Work to complete:
1 - According to the Pescado Agridulce recipe, how long should the fish cook skin side down before the sauce is added?
2 - Check each statement against the Pescado Agridulce recipe and answer yes if it agrees or no if it does not, quoting the exact words that decide it. (a) The recipe makes 4 servings. (b) The tomatillos are to be husked and rinsed. (c) Once the casserole is covered, the heat is reduced to low.

Exercise passage:
Pescado Agridulce

Sweet and Sour Mexican Style Fish

Pescado Agridulce
6 servings
Pati Jinich
Course: Main Course
Cuisine: Mexican
Keyword: canela, cinnamon, fish, olives, tomatillos
Author:Pati Jinich
Prep Time: 10 minutes
Cook Time: 30 minutes
Total Time: 40 minutes
Sweet and Sour Mexican Style Fish recipe from Pati's Mexican Table Season 6, Episode 8 "In Search of La Mixteca"


  • 4 tablespoons olive oil, divided
  • 1 cup white onion, slivered
  • 4 garlic cloves, finely chopped
  • 1 pound ripe Roma tomatoes, diced
  • 1 pound tomatillos, husked and rinsed, diced
  • 1 teaspoon kosher or coarse sea salt, plus more to season fish
  • 1 teaspoon brown sugar
  • 1/4 teaspoon ground allspice
  • 1/4 teaspoon Ground ceylon cinnamon or canela
  • 1/4 cup slivered almonds
  • 1/4 cup sliced manzanilla olives stuffed with pimientos
  • 2 pounds halibut filet, skin on, cut into 6 pieces

To Prepare

  • Heat 2 tablespoons of oil in a large skillet set over medium heat. Once hot, add the onion and cook for a couple minutes, until it starts to wilt. Add the garlic and cook for another minute, until fragrant. Incorporate the tomatoes, tomatillos and sprinkle in the salt, sugar, allspice, and cinnamon. Mix well and cook for another 5 minutes, stirring occasionally, until the vegetables have softened.
  • Incorporate the almonds and olives and continue cooking for another 7 to 8 minutes. Turn off the heat.
  • Season fish with salt to taste. Heat the remaining 2 tablespoons of oil in a large casserole set over medium-high heat. Once hot, add the fish skin side down and cook for one to two minutes, until the skin begins to brown.
  • Scrape the chunky sauce over the fish, cover the casserole and reduce heat to low. Cook for 10 minutes. I like to serve it over rice or steamed potatoes.

44 comments on “Pescado Agridulce

Leave a Reply

Your email address will not be published.

This site uses Akismet to reduce spam. Learn how your comment data is processed.

  1. Hi Pati-
    I’ve never been inclined to write a review on a recipe before but this was sooo yummy, And easy too. It came together in 30 minutes and was a perfect weeknight meal. I will definitely make this again! Thank you!!!

Information shown:
-4.25], [-6.011, 14.025, -4.25], [2.004, 2.004, -4.25], [-6.011, 8.014, -2.834], [-6.011, 12.022, -2.834], [-2.004, 4.007, -2.834], [-2.004, 8.014, -2.834], [-10.018, 12.022, -2.834], [2.004, 4.007, -2.834], [0.0, 8.014, -1.417], [-4.007, 8.014, -1.417], [4.007, 4.007, -1.417], [0.0, 4.007, -1.417], [-4.007, 12.022, -1.417], [-8.014, 12.022, -1.417], [-4.007, 6.011, 0.0], [-4.007, 10.018, 0.0], [0.0, 2.004, 0.0], [0.0, 6.011, 0.0], [-8.014, 10.018, 0.0], [-8.014, 14.025, 0.0], [2.004, 6.011, 1.417], [-2.004, 6.011, 1.417], [-6.011, 14.025, 1.417], [2.004, 2.004, 1.417], [-2.004, 10.018, 1.417], [-6.011, 10.018, 1.417], [-2.004, 4.007, 2.834], [-2.004, 8.014, 2.834], [-10.018, 12.022, 2.834], [2.004, 4.007, 2.834], [-6.011, 8.014, 2.834], [-6.011, 12.022, 2.834], [4.007, 4.007, 4.25], [0.0, 4.007, 4.25], [-4.007, 12.022, 4.25], [-8.014, 12.022, 4.25], [0.0, 8.014, 4.25], [-4.007, 8.014, 4.25], [0.034, 1.99, 5.66], [0.004, 6.03, 5.625], [-8.036, 10.021, 5.714], [-7.993, 14.023, 5.714], [-4.015, 5.992, 5.626], [-4.042, 10.031, 5.662], [-2.019, 9.948, 7.048], [-1.99, 2.075, 7.042], [-2.007, 6.013, 7.033], [-10.019, 10.02, 7.18], [-6.026, 9.862, 7.112], [2.018, 2.159, 7.111], [-5.7, 7.892, 8.469], [1.687, 4.131, 8.464], [-1.768, 4.058, 8.505], [-2.238, 7.965, 8.513], [-6.088, 12.007, 8.626], [-9.945, 12.042, 8.626], [-4.006, 3.997, 8.857], [-7.842, 7.892, 9.325], [-0.178, 0.138, 9.319], [-7.616, 9.842, 10.908], [-8.421, 14.219, 10.911], [-9.566, 11.783, 11.146], [-6.47, 12.277, 11.144], [-4.1, 10.148, 11.365], [0.077, 1.877, 11.353], [-4.94, 5.541, 11.401], [0.933, 6.5, 11.394], [1.772, 2.733, 13.042], [-5.803, 9.288, 13.056], [-1.171, 3.378, 13.095], [-2.841, 8.655, 13.09], [-7.421, 14.254, 13.238], [-8.612, 9.786, 13.234], [-3.99, 4.024, 13.131], [-4.746, 6.854, 13.502], [0.742, 5.15, 13.459], [-3.677, 11.318, 13.624], [-0.359, 0.698, 13.601], [-1.982, 6.033, 13.501], [-9.487, 12.28, 13.712], [-6.564, 11.769, 13.712], [-4.271, 8.909, 15.434], [0.243, 3.191, 15.479], [-8.916, 14.631, 15.552], [-7.157, 9.456, 15.535], [-2.595, 3.774, 15.462], [-1.431, 8.378, 15.438], [-10.038, 10.033, 15.639], [-6.191, 6.9, 15.725], [-3.303, 6.357, 15.692], [2.208, 5.256, 15.718], [-0.544, 5.81, 15.697], [-10.954, 12.673, 15.827], [-5.107, 11.427, 15.853], [-8.022, 12.052, 15.881], [-1.08, 4.091, 17.908], [1.815, 3.532, 17.925], [-3.993, 4.641, 17.915], [-5.585, 9.791, 18.024], [-2.795, 9.228, 17.963], [-8.446, 10.361, 18.023], [-7.337, 14.948, 17.987], [-0.218, 1.596, 18.018], [-9.357, 13.037, 18.017], [0.942, 6.169, 18.03], [-4.728, 7.253, 17.926], [-1.901, 6.693, 17.972], [-3.568, 11.862, 17.984], [-6.466, 12.436, 18.03], [0.509, 4.416, 20.158], [3.373, 3.896, 20.204], [-2.341, 4.935, 20.137], [-3.99, 10.227, 20.308], [-5.15, 5.572, 20.209], [-6.869, 10.806, 20.332], [-9.762, 11.346, 20.252], [-1.619, 2.362, 20.404], [1.288, 1.83, 20.352], [-0.505, 6.933, 20.386], [-6.012, 8.132, 20.237], [-3.236, 7.529, 20.269], [-4.977, 12.742, 20.287], [-7.877, 13.324, 20.335]]}}], "notes_on_the_results": {"notes": ["in cells 1 and 2 the two interfaces together are rich in the semiconductor's anions, as the search could choose among a face's endings and add atoms; a real contact with fewer to draw on could have another barrier", "the search could add or remove atoms at the chemical potentials given, as if from a reservoir, and the interface energy includes what that gained; had the two crystals been their only source, with pure elements left over, the same cells would give 1.84 J/m², or less if those elements reacted in turn", "the calculated gap is 0.2 to 0.4 eV narrower than the measured one"]}, "run_times": ["structure search with the learned potential PET-MAD, 3 runs (156 to 190 atoms): 1,089 to 1,335 s each on 16 vCPUs (AMD EPYC).", "r²SCAN relaxation in our DFT code, 2 runs (183 to 190 atoms): 697 to 737 s each on 60 vCPUs (AMD EPYC, Intel Xeon).", "r²SCAN single point in our DFT code (190 atoms): 971 s on 60 vCPUs (Intel Xeon).", "r²SCAN single point in our DFT code (183 atoms): 510 s on 60 vCPUs (Intel Xeon)."]}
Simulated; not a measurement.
{"material": "amorphous Si₀.₆Ho₀.₄O₁.₈ on monolayer MoTe₂", "family": "amorphous insulators on monolayer channels", "design": {"channel": "MoTe2", "host": "Si", "guest": "Ho", "share": 0.4, "nitrogen": 0}, "what": "one periodic stack of amorphous Si₀.₆Ho₀.₄O₁.₈ and monolayer MoTe₂, with two interfaces", "formula": "Ho22Mo12H8O103Si33Te24", "method": "A stack is periodic, with one perfect trigonal prismatic sheet of 12 formula units between the two faces of a film of the insulator. The film was melted and quenched alone by the learned potential PET-MAD, with every mass set to 25 u, and four hydrogens on each face, which extra anions balance (two H₂O in an oxide). Restraints kept it within 21 Å, the anions apart, and each hydrogen on an anion near its face. That potential, with D3's dispersion, laid the sheet on the film and set the stack's height. Then r²SCAN+rVV10 relaxed its atoms for up to about eight steps at Γ, and r²SCAN at one other k-point lined up the sheet and the film's middle by the potentials at their atoms. The insulator's edges are medians over 6 cells of the glass alone, which PET-MAD quenched and r²SCAN relaxed. They are from PBE0 with 1/ε∞ of exact exchange, in one snapshot of PET-MAD's zero-point and 300 K vibrations. The sheet is cut from the 2H crystal, as r²SCAN+rVV10 relaxes that. Its edges are the free sheet's in HSE06, each moved as spin–orbit coupling moves r²SCAN's. The code is our DFT code, but for the crystal, the spin–orbit shifts and the glass's ε∞, which are VASP's.", "check_against_measurements": {"summary": "This method failed its check, against 20 barriers for holes by photoemission on MoS₂ and WS₂ of one or more layers. A change of insulator was 1.31 eV off (root mean square), where 0.5 was allowed and predicting no change gives 1.28. The values were 1.0 eV off, and the worst, one each of TiO₂ and ZnO, 2.5 eV. Three changes of channel on silica were 0.95 eV off, against 0.57. Six conduction edges by internal photoemission were from 0.4 eV too low to 1.4 eV too high. These figures are from before hydrogen was tethered to the anions in the melt. The channel's gap, which the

Responses by item number:
1 - One to two minutes, until the skin begins to brown.

2 - (a) No: "6 servings". (b) Yes: "1 pound tomatillos, husked and rinsed, diced". (c) Yes: "cover the casserole and reduce heat to low".